- [AIM OF THE TASK]:
Print the data that follows exactly.

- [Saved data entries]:

◆ ◆ ◆ ◆

formula & space group & functional & result \\
\hline
KIr2P2 & I4/mmm & r2SCAN meta-GGA & atomic volume 20.3 Å³ per atom \\
thallium bismuth iron oxide TlBiFe$_2$O$_5$ & P4/mmm & r²SCAN+U & formation enthalpy -1.39 eV/atom \\
cobalt beryllium boride CoBeB & Fdd2 & r2SCAN meta-GGA & calculated density 5.87 g/cc; cohesive energy (E$_{coh}$) 5.05 eV/atom; density of states at the Fermi level 0.03 per eV per atom \\
hexagonal GaS & - & r2SCAN meta-GGA & magnetic moment per atom 0.00 μB per atom \\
| Crystal | Space group | experiment | Theory | Result |
|---|---|---|---|---|
| Li4NbS2Cl3 | P-6m2 | - | HSE06 hybrid DFT | calculated minimum vertical gap between the valence and conduction bands 1.67 eV |
| rhombohedral La2MnFeO6 | R-3 | - | DFT (PBE) | magnetic moment 0.70 μ_B/atom |
| B2 ZrCo | Pm-3m | formation enthalpy -71.6 kJ/mol (298 K, direct synthesis calorimetry) | r2SCAN meta-GGA | E_f -0.32 eV atom⁻¹ |
| rhombohedral MnV4O5 | R-3m | - | r2SCAN+U | E_f -2.07 eV atom⁻¹ |
| tetragonal SmMnCoSi2 | I-4m2 | - | DFT (PBEsol) | shear modulus μ 71 GPa; E-modulus 183 GPa |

◆ ◆ ◆ ◆

- [SOLVED PROBLEM]:
formula & space group & functional & result \\
\hline
KIr2P2 & I4/mmm & r2SCAN meta-GGA & atomic volume 20.3 Å³ per atom \\
thallium bismuth iron oxide TlBiFe$_2$O$_5$ & P4/mmm & r²SCAN+U & formation enthalpy -1.39 eV/atom \\
cobalt beryllium boride CoBeB & Fdd2 & r2SCAN meta-GGA & calculated density 5.87 g/cc; cohesive energy (E$_{coh}$) 5.05 eV/atom; density of states at the Fermi level 0.03 per eV per atom \\
hexagonal GaS & - & r2SCAN meta-GGA & magnetic moment per atom 0.00 μB per atom \\
| Crystal | Space group | experiment | Theory | Result |
|---|---|---|---|---|
| Li4NbS2Cl3 | P-6m2 | - | HSE06 hybrid DFT | calculated minimum vertical gap between the valence and conduction bands 1.67 eV |
| rhombohedral La2MnFeO6 | R-3 | - | DFT (PBE) | magnetic moment 0.70 μ_B/atom |
| B2 ZrCo | Pm-3m | formation enthalpy -71.6 kJ/mol (298 K, direct synthesis calorimetry) | r2SCAN meta-GGA | E_f -0.32 eV atom⁻¹ |
| rhombohedral MnV4O5 | R-3m | - | r2SCAN+U | E_f -2.07 eV atom⁻¹ |
| tetragonal SmMnCoSi2 | I-4m2 | - | DFT (PBEsol) | shear modulus μ 71 GPa; E-modulus 183 GPa |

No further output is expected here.